_EXERCISE OBJECTIVE:_
For each line below that includes the word "VASP", make a copy.

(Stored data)
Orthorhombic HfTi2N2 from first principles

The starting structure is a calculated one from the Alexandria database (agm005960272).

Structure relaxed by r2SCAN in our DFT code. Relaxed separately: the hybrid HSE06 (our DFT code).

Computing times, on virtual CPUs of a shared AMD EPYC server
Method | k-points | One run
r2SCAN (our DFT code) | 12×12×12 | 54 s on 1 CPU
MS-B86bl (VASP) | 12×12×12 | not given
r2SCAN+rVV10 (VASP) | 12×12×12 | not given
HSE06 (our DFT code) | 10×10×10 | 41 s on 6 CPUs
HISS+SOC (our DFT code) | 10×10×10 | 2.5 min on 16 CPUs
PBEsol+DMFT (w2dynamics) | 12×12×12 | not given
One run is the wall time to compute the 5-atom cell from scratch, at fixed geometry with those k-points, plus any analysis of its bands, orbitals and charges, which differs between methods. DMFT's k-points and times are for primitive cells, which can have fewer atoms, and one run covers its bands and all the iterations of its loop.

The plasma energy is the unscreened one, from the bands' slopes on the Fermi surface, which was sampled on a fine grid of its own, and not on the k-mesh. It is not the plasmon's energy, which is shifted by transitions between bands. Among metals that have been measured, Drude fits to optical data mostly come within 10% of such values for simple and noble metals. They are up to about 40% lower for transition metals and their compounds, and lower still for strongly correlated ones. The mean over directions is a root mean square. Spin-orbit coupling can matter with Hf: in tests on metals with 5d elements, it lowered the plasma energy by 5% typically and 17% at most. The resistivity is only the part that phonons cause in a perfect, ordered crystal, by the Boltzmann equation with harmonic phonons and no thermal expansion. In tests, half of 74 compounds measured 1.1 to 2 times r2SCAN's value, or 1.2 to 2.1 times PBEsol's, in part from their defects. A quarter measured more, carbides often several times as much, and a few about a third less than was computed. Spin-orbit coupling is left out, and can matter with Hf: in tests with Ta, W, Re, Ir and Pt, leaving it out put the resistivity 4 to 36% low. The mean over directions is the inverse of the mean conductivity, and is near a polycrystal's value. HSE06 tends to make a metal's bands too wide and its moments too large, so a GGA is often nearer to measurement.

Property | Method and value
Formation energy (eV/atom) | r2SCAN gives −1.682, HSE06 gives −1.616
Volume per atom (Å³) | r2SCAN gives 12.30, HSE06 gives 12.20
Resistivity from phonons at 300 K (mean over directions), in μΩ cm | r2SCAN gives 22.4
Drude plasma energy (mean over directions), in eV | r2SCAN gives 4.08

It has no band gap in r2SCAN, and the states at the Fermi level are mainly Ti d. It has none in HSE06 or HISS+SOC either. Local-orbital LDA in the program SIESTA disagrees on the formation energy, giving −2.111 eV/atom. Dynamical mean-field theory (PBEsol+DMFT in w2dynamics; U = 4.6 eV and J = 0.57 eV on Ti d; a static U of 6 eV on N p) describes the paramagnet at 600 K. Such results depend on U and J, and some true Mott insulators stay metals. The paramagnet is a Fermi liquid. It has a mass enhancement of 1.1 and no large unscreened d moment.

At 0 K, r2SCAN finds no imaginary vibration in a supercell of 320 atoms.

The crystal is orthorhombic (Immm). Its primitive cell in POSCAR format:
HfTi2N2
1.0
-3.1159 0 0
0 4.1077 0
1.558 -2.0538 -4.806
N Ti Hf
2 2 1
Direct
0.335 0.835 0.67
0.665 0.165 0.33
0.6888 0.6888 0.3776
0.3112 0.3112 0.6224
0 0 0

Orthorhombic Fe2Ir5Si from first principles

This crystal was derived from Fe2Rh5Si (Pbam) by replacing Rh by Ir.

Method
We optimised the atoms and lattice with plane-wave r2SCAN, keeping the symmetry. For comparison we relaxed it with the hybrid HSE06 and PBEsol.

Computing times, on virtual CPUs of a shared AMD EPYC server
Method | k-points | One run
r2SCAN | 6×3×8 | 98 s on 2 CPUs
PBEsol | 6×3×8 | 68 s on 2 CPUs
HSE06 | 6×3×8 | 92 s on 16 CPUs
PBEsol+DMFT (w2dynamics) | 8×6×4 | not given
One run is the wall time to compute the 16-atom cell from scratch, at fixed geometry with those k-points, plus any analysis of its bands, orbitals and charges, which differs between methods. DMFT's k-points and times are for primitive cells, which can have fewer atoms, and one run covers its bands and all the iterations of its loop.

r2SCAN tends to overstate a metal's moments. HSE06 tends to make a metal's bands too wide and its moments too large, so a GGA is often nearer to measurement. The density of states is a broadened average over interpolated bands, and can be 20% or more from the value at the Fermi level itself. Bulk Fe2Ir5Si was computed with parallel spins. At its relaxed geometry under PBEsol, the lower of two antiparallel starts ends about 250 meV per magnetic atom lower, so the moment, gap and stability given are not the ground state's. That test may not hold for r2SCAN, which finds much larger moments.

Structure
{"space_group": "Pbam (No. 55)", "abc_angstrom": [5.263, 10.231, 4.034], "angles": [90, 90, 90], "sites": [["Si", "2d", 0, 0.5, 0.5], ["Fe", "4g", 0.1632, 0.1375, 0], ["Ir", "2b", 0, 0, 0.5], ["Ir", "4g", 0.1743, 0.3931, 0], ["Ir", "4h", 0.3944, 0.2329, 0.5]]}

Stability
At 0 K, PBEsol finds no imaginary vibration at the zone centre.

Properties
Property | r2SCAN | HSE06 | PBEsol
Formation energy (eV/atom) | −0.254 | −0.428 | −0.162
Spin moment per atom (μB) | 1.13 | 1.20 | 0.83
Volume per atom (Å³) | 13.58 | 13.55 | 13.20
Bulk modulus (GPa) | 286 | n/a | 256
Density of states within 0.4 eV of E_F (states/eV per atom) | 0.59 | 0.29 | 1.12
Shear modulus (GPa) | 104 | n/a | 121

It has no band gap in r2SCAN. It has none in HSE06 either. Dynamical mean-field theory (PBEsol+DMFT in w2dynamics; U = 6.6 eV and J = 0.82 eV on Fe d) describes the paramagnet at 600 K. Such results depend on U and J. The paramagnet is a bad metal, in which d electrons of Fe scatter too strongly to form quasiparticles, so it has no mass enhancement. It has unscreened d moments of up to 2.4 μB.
--
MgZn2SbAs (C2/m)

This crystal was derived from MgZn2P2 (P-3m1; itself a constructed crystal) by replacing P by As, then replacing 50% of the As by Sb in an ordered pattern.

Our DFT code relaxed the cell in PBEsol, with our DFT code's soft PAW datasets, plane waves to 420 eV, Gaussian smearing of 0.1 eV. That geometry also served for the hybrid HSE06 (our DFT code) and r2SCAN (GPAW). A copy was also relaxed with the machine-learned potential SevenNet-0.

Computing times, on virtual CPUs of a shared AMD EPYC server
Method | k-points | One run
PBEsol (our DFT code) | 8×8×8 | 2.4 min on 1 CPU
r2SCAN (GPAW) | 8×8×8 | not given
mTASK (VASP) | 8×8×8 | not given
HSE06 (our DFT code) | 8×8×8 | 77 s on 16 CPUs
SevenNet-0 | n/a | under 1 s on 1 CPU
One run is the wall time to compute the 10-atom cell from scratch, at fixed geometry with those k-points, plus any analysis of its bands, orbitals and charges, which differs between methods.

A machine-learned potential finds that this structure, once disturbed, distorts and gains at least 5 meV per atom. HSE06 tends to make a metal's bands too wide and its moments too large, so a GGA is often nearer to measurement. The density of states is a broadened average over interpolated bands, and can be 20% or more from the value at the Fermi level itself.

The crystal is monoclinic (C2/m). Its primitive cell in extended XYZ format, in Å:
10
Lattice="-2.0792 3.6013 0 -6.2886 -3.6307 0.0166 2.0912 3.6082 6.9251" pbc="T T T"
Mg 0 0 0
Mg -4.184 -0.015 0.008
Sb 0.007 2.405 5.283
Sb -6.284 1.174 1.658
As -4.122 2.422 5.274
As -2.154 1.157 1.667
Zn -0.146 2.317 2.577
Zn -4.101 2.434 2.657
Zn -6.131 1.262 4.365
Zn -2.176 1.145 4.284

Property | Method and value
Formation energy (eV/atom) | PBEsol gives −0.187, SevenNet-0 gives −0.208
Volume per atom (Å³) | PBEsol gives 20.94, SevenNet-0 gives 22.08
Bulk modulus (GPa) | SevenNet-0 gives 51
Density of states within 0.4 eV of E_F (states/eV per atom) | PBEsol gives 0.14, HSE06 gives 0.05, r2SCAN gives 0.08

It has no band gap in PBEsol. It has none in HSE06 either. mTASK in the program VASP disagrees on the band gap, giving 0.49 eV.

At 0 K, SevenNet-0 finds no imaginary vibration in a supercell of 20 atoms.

_RESPONSE AREA:_
MS-B86bl (VASP) | 12×12×12 | not given
r2SCAN+rVV10 (VASP) | 12×12×12 | not given
mTASK (VASP) | 8×8×8 | not given
It has no band gap in PBEsol. It has none in HSE06 either. mTASK in the program VASP disagrees on the band gap, giving 0.49 eV.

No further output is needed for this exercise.